You should always have a working smoke alarm in your home. It could save your life.

Types of smoke alarm

There are 2 main types of smoke alarm.

Photoelectric smoke alarms

Photoelectric smoke alarms detect smoke when it affects the light levels in a sensor chamber.

Ionisation smoke alarms

Ionisation smoke alarms detect smoke when the particles block the stream of ions (electrically charged particles) in a sensor chamber.

Fire and Emergency New Zealand recommends people only install photoelectric smoke alarms. They are better at detecting different kinds of fire.

Fire and Emergency New Zealand

Radiation and ionisation smoke alarms

Ionisation smoke alarms contain a radioactive source called americium-241. The americium releases ions into a sensor chamber. When the flow of ions is interrupted (by smoke particles), the smoke alarm goes off.

The amount of americium in the smoke alarm is very small.

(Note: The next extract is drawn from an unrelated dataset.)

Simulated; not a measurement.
{"formula": "CdGa2Se4", "space_group": "I-4", "property": "Raman spectrum", "method": {"name": "harmonic modes at Γ, from force constants by displacements in r²SCAN+rVV10, and Born charges and Raman tensors by perturbation theory in r²SCAN, with Placzek's formula for a powder's areas at 532 nm and 300 K, off resonance", "program": "The DFT code, with our own scripts for the modes, their symmetries and their areas", "known_error": "In our tests on 40 insulators, half of 110 measured Raman lines were met within 1.4%, and nine in ten within 7%; the line of largest area was the one that is measured strongest in 8 of 10 crystals (whose spectra we took from memory), and no efficiency was set against a measured one."}, "notes": ["Strongest means of largest area. Widths aren't calculated, and a narrow line may stand taller.", "Only a few kinds of bond are examined in naming a mode's motion, so it may also stretch others.", "Stability away from Γ wasn't calculated.", "The remaining notes are on the crystal's structure and ground state.", "The gap in r²SCAN+rVV10 is typically 20 to 30% too narrow, by our tests."], "caution": "Some of these results are doubtful; see the notes after them.", "values": {"lines_allowed_by_symmetry": 13, "strongest_line_cm-1": 138, "strongest_line_percent_of_area": 56, "strongest_line_efficiency_1e-9_per_cm_per_sr": 2700, "total_efficiency_1e-9_per_cm_per_sr": 4900, "lines": [{"frequency_cm-1": 65, "symmetry": "E", "area_percent_of_strongest": 33, "kinetic_energy_and_motion": "Se 49%, Cd 39%"}, {"frequency_cm-1": 73, "symmetry": "B", "area_percent_of_strongest": 2, "kinetic_energy_and_motion": "Cd 52%, Se 25%, Ga 23%"}, {"frequency_cm-1": 102, "symmetry": "E", "area_percent_of_strongest": 18, "kinetic_energy_and_motion": "Se 50%, Ga 45%"}, {"frequency_cm-1": 120, "symmetry": "B", "area_percent_of_strongest": 3, "kinetic_energy_and_motion": "Se 63%, Ga 36%"}, {"frequency_cm-1": 138, "symmetry": "A", "area_percent_of_strongest": 100, "kinetic_energy_and_motion": "Se 100%"}, {"frequency_cm-1": 174, "symmetry": "E", "area_percent_of_strongest": 5, "kinetic_energy_and_motion": "Se 59%, Cd 36%"}, {"frequency_cm-1": 183, "symmetry": "A", "area_percent_of_strongest": 7, "kinetic_energy_and_motion": "Se 100%"}, {"frequency_cm-1": 192, "symmetry": "B", "area_percent_of_strongest": 1, "kinetic_energy_and_motion": "Se 61%, Cd 27%"}, {"frequency_cm-1": 205, "symmetry": "A", "area_percent_of_strongest": 1, "kinetic_energy_and_motion": "Se 100%; stretches Ga–Se"}, {"frequency_cm-1": 216, "symmetry": "B", "area_percent_of_strongest": 1, "kinetic_energy_and_motion": "Se 50%, Ga 49%; stretches Ga–Se"}, {"frequency_cm-1": 237, "symmetry": "E", "area_percent_of_strongest": 3, "kinetic_energy_and_motion": "Ga 52%, Se 48%; stretches Ga–Se"}, {"frequency_cm-1": 250, "symmetry": "E", "area_percent_of_strongest": 2, "kinetic_energy_and_motion": "Ga 62%, Se 38%; stretches Ga–Se"}, {"frequency_cm-1": 259, "symmetry": "B", "area_percent_of_strongest": "<1", "kinetic_energy_and_motion": "Ga 55%, Se 45%; stretches Ga–Se"}], "optical_modes_by_where_symmetry_allows_them": {"Raman": "3A", "Raman and infrared": "5B + 5E"}, "mean_electronic_permittivity": 6.62}, "measured": ["The measured highest Raman-active phonon that isn't an LO mode is 257 cm⁻¹, at room temperature, by Raman scattering, on a single crystal (Gomis et al., Journal of Applied Physics, 2012).", "A measured frequency includes anharmonicity, which a harmonic one leaves out, and a mode that the measurement doesn't see can lie higher.", "Measured: electronic permittivity 6.2 (along c).", "Measured: electronic permittivity 6.7 (in the basal plane)."], "structure": {"cell": {"a": 5.764, "c": 10.745}, "sites": [["Cd", "2a", 0, 0, 0], ["Ga", "2b", 0, 0, 0.5], ["Ga", "2c", 0, 0.5, 0.25], ["Se", "8g", 0.2399, 0.2251, 0.3611]], "relaxed_in": "r²SCAN+rVV10", "starting_structure": "a measured one from the Crystallography Open Database"}, "ground_state": {"method": "r²SCAN+rVV10", "program": "dft", "energy_above_hull_meV_per_atom": 0, "magnetic_order": "none"}, "notes_on_the_results": {"notes": ["In the vibration at 138 cm⁻¹, with the largest move of an atom taken as 0.1 Å, the first-order changes of length include +0.03 to +0.04 Å for Ga–Se (2.41 to 2.42 Å long) and +0.04 Å for Cd–Se (2.64 Å long).", "For the three strongest lines, the sites with at least 15% of the kinetic energy are: Se (100%) in the A line at 138 cm⁻¹; Se (49%) and Cd (39%) in the E line at 65 cm⁻¹; Se (50%) and Ga1 (30%) in the E line at 102 cm⁻¹. An element's sites are numbered in the structure's order.", "With a least direct gap of only 1.96 eV in r²SCAN+rVV10, the Raman strengths are rough, and in our test a gap of 1.2 eV gave ZnO the wrong strongest line. They grow fast as a gap narrows, so any error in the gap shows in them, and a laser of 2.33 eV that is near the real gap, or above it, gives other strengths, by resonance.", "Polar modes are given at their transverse frequencies, with only the Raman area that is scattered within about 15 cm⁻¹ of those. Their longitudinal and oblique waves scatter at other frequencies, up to 274 cm⁻¹, and are left out of the lines, the total and the shares.", "The remaining notes are on the crystal's structure and ground state.", "Only estimates put some other structures of this formula higher, so one may still be lower. They rest partly on a stored DFT result in the DFT code's r²SCAN+D4, shifted by a fit to the scale of the DFT code's r²SCAN+rVV10, and partly on a structure that a learned potential relaxed, and DFT didn't."]}, "run_times": {"this_property": ["r²SCAN+rVV10 finite-difference Γ-point phonons with their ground state (7 atoms, 5×5×5 k-mesh): 34 s on 16 vCPUs (AMD EPYC).", "r²SCAN DFPT permittivity and Born charges with their ground state (7 atoms, 5×5×5 k-mesh, further k-points of its own for the field's response): 23 s on 16 vCPUs (AMD EPYC).", "r²SCAN DFPT Raman tensors and χ⁽²⁾ with their ground state (7 atoms, 4×4×4 k-mesh, 7×7×7 k-mesh for the density and further k-points of its own for the field's response): 2.7 min on 16 vCPUs (AMD EPYC).", "Together these used 59 vCPU-minutes."]}}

You’d need 300–400 smoke alarms to get the same radioactivity as the average brick house.

Exposure to radiation

The radiation from the americium is almost totally absorbed inside the smoke alarm. Only a small amount gets out – less than 0.01% of what you get from natural sources, such as cosmic rays and the radioactivity in soil.

Risk of poisoning

There is no risk of poisoning from your smoke alarm.

The americium is bonded to a metal foil. Even if you did swallow it, you would only absorb a tiny amount of radioactivity. And the foil is sealed inside a metal chamber inside the alarm. It cannot fall out or be removed by accident.

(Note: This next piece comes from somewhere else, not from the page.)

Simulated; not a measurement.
{"formula": "CuInO2", "space_group": "R-3m", "property": "the electronic and static permittivities, Born charges and optical vibrations at Γ", "method": {"name": "the dielectric response, starting from the crystal as relaxed in RPBE", "program": "our DFT code", "run_in": "RPBE", "as_run": ["Our DFT code calculated the response to a field and the vibrations at Γ by perturbation theory in RPBE, for the relaxed crystal."], "by_quantity": ["birefringence: RPBE, of the electrons alone, at long wavelengths; in size", "refractive index: RPBE, of the electrons alone, at long wavelengths"], "in_general": "Perturbation theory gives the electronic permittivity and, except in most magnets, the Born charges. Where it can't take the ground state's functional, another stands in. Harmonic vibrations give the ions' part. Against measurements, r²SCAN's electronic permittivity was typically 5% off (HSE06's 2%), at worst 31% high or 66% low, and the top frequency 3%. Across 120 crystals, r²SCAN's static permittivity was typically 4% off below 20, and 21% above. Our DFT code gives the electrons' response and force constants. A repeat uses VASP. Our own scripts take slopes where runs give only forces or Berry phases, impose symmetry and sum rules, find the modes, and apply Gonze and Lee's formulas.", "caveats": ["In our tests r²SCAN's ε∞ was 7% above measurement in GaAs, but 29% in Cu₂O, whose band edge has d states."]}, "notes": ["Our DFT code calculated the response to a field and the vibrations at Γ by perturbation theory in RPBE, for the relaxed crystal."], "caution": "Some of these results are doubtful; see the notes after them.", "structure": {"cell": {"a": 3.395, "c": 17.639}, "sites": [["Cu", "3a", 0, 0, 0], ["In", "3b", 0, 0, 0.5], ["O", "6c", 0, 0, 0.1059]], "relaxed_in": "RPBE", "starting_structure": "a measured one from the Crystallography Open Database"}, "values": {"electronic_permittivity": 5.57, "static_permittivity": 9.5, "refractive_index": 2.361, "birefringence": 0.166, "lowest_optical_vibration_at_Γ_in_cm⁻¹": 118, "highest_vibration_at_Γ_without_the_longitudinal_shift_in_cm⁻¹": 603, "highest_vibration_at_Γ_with_the_longitudinal_shift_in_cm⁻¹": 639}, "notes_on_the_results": {"notes": ["Electronic permittivity ε∞, with the ions held: 5.83 in the plane of a and b and 5.06 along c, with a mean of 5.57. Well below the gap and above the vibrations, the mean gives a refractive index of 2.361, and the birefringence is 0.166, with the lower index for a field along c. In RPBE, whose gaps are usually too narrow, the least direct gap is only 0.52 eV, so the index and the figures that follow from it may be too large. In our tests r²SCAN's ε∞ was 7% above measurement in GaAs, but 29% in Cu₂O, whose band edge has d states.", "Born charges in e, as means over directions: Cu +0.62 (principal values +0.15, +0.15 and +1.56), In +3.26 (principal values +2.65, +3.57 and +3.57), O −1.94.", "Static permittivity, with the ions free and the cell held: 10.6 in the plane of a and b and 7.46 along c, with a mean of 9.55. Of the 3.97 that the ions add to the mean, 2.62 comes from the vibration at 336 cm⁻¹ (kinetic energy 84% O and 13% In), 0.55 from that at 118 cm⁻¹ (67% Cu and 32% In) and 0.55 from that at 554 cm⁻¹ (77% O and 22% Cu). The polar vibrations' mean frequency, weighted by what each adds and taken over inverse squares, is 241 cm⁻¹.", "Optical vibrations at Γ, without the longitudinal shift, in cm⁻¹: 118* (×2), 249*, 311 (×2), 336* (×2), 554*, 603. Those marked * are infrared-active. The lowest one's kinetic energy is 67% Cu and 32% In, and the highest one's 100% O. With the field that a long polar wave brings, the highest frequency in any direction is 639 cm⁻¹, and that vibration's kinetic energy is 81% O and 16% Cu."], "on_the_method": {"caveats": ["In RPBE, whose gaps are usually too narrow, the least direct gap is only 0.52 eV, so the index and the figures that follow from it may be too large."]}}, "run_times": {"this_calculation": ["Our DFT code, RPBE DFPT Γ-point phonons, permittivity and Born charges with their ground state (4 atoms, 784 k-points, 784-point k-mesh for the field's response in a reduced basis): 46 s on 16 vCPUs (AMD EPYC)."]}}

If the alarm is fire-damaged

If you do have a house fire and your smoke alarm is burnt, there’s no danger of radioactive smoke.

The metal foil containing the americium-241 has been tested thoroughly. It can withstand heating to over 800°C for more than 30 minutes, without any release of radioactivity. This is a much more severe test than most house fires.

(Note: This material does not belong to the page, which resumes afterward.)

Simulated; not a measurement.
{"formula": "CsGd(SO4)2", "space_group": "P-3", "property": "effective masses", "method": {"name": "r²SCAN without spin–orbit coupling or phonons, as the bare bands' conductivity masses, averaged over each edge's carriers at 300 K", "program": "The DFT code and BoltzTraP2 26.3.1"}, "notes": ["A carrier's mass is the harmonic mean over directions.", "The distance to the next band is the least at one k-point, among the states within 0.1 eV of the edge.", "A density-of-states mass is that of one band with both spins which would hold as many carriers.", "Spin–orbit coupling on its heavy atoms can change the masses markedly.", "The moments are held in their order, which a real crystal may have lost at 300 K. Another order, even of nearly the same energy, can halve or double a heavy mass.", "Values are capped at 50 mₑ. A heavier mass is only rough, and the interpolation's noise can make it far too light.", "The remaining notes are on the crystal's structure and ground state.", "The gap in r²SCAN is typically 20 to 30% too narrow, by our tests.", "r²SCAN can choose the wrong magnetic order, or give one to a crystal that really has none."], "caution": "Some of these results are doubtful; see the notes after them.", "structure": {"cell": {"a": 5.361, "c": 8.753}, "sites": [["Cs", "1a", 0, 0, 0], ["Gd", "1b", 0, 0, 0.5], ["S", "2d", "1/3", "2/3", 0.2812], ["O", "2d", "1/3", "2/3", 0.1156], ["O", "6g", 0.1145, 0.3798, 0.3415]], "relaxed_in": "r²SCAN", "starting_structure": "a guess, made by putting other elements into another crystal's structure, and relaxing or resizing it with learned potentials"}, "values": {"electron_mass_mₑ": "over 50", "electron_masses_by_direction_mₑ": {"in the ab plane": "over 50", "along c": "over 50"}, "electron_density_of_states_mass_mₑ": 31, "effective_density_of_conduction_states_at_300_K_per_cm3": 4.2e+21, "conduction_bottom_at": "A", "distance_to_the_next_conduction_band_of_its_spin_eV": 0.05, "distance_to_the_conduction_bottom_of_the_other_spin_eV": 1.43, "hole_mass_mₑ": 12, "hole_masses_by_direction_mₑ": {"in the ab plane": 10, "along c": 17}, "hole_density_of_states_mass_mₑ": 21, "effective_density_of_valence_states_at_300_K_per_cm3": 2.4e+21, "valence_top_at": "Γ", "distance_to_the_next_valence_band_of_its_spin_eV": 0.0, "distance_to_the_valence_top_of_the_other_spin_eV": 0.0}, "ground_state": {"method": "r²SCAN", "program": "dft", "energy_above_hull_meV_per_atom": 0, "magnetic_order": "ferromagnetic", "kind_of_order_is_decided_in_this_method": false}, "notes_on_the_results": {"notes": ["The conduction band comes within 0.02 eV of its bottom at Γ too.", "Electrons, whose edge lies at A: 1100 mₑ in the ab plane and 5000 along c, with a harmonic mean of 1500. Their band comes within 0.02 eV of that edge at Γ, where the gap counts as direct. Their density-of-states mass, that of one band with both spins which would hold as many carriers as all their valleys do, is 30.5 mₑ. At the edge's own wavevector, the next band of its spin lies 0.09 eV higher. Among the states within 0.1 eV of the edge, that vertical distance falls to about 0.05 eV. The other spin's edge lies about 1.43 eV higher.", "Two bands of one spin meet at the valence top, to within 5 meV.", "HSE06 puts the conduction bottom in the other spin, so the electrons' masses may differ from these.", "The conduction bottom is probably gadolinium's empty 4f level, as it chiefly was in 161 of the 162 similar crystals with such heavy electrons whose edges we analysed. The electrons' masses then depend strongly on where that level falls, and in one repeat a second code's was nearly three times as heavy.", "The remaining notes are on the crystal's structure and ground state.", "The magnetic order is undecided, since the lowest states are too close to rank with confidence."], "on_the_method": {"known_error": "We have no test on magnets or on bands as narrow as its electrons' and holes', whose masses depend strongly on the functional, and whose real carriers often hop as small polarons."}}, "run_times": {"this_property": ["r²SCAN single point with band energies, 6 runs (12 atoms, 192 k-points, spin-polarised): from 9 s (bands at 52 k-points) to 34 s (bands at 320 k-points) on 16 vCPUs, summing to 1.9 min.", "BoltzTraP2, band interpolation and Boltzmann transport (12 atoms, 19 bands, 373 irreducible k-points): 9 s on 4 vCPUs (AMD EPYC).", "Together these used 31 vCPU-minutes."]}}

Disposing of old smoke alarms

When your smoke alarm fails, you can put it out in your normal rubbish disposal.

On average, a cubic metre of New Zealand soil is about as radioactive as 13 smoke alarms. Disposing of smoke alarms in a landfill doesn’t really change the landfill’s overall radioactivity.

In fact, the natural radioactivity of domestic rubbish is less than that of soil. Even if every household threw out several smoke alarms a year, the average radioactivity in landfills would still be lower than in most New Zealand soils.

Transporting smoke alarms

You can send smoke alarms in the mail or transport them by any means within New Zealand. The amount of radioactive material in the alarms is so small that the rules for transporting hazardous materials do not apply.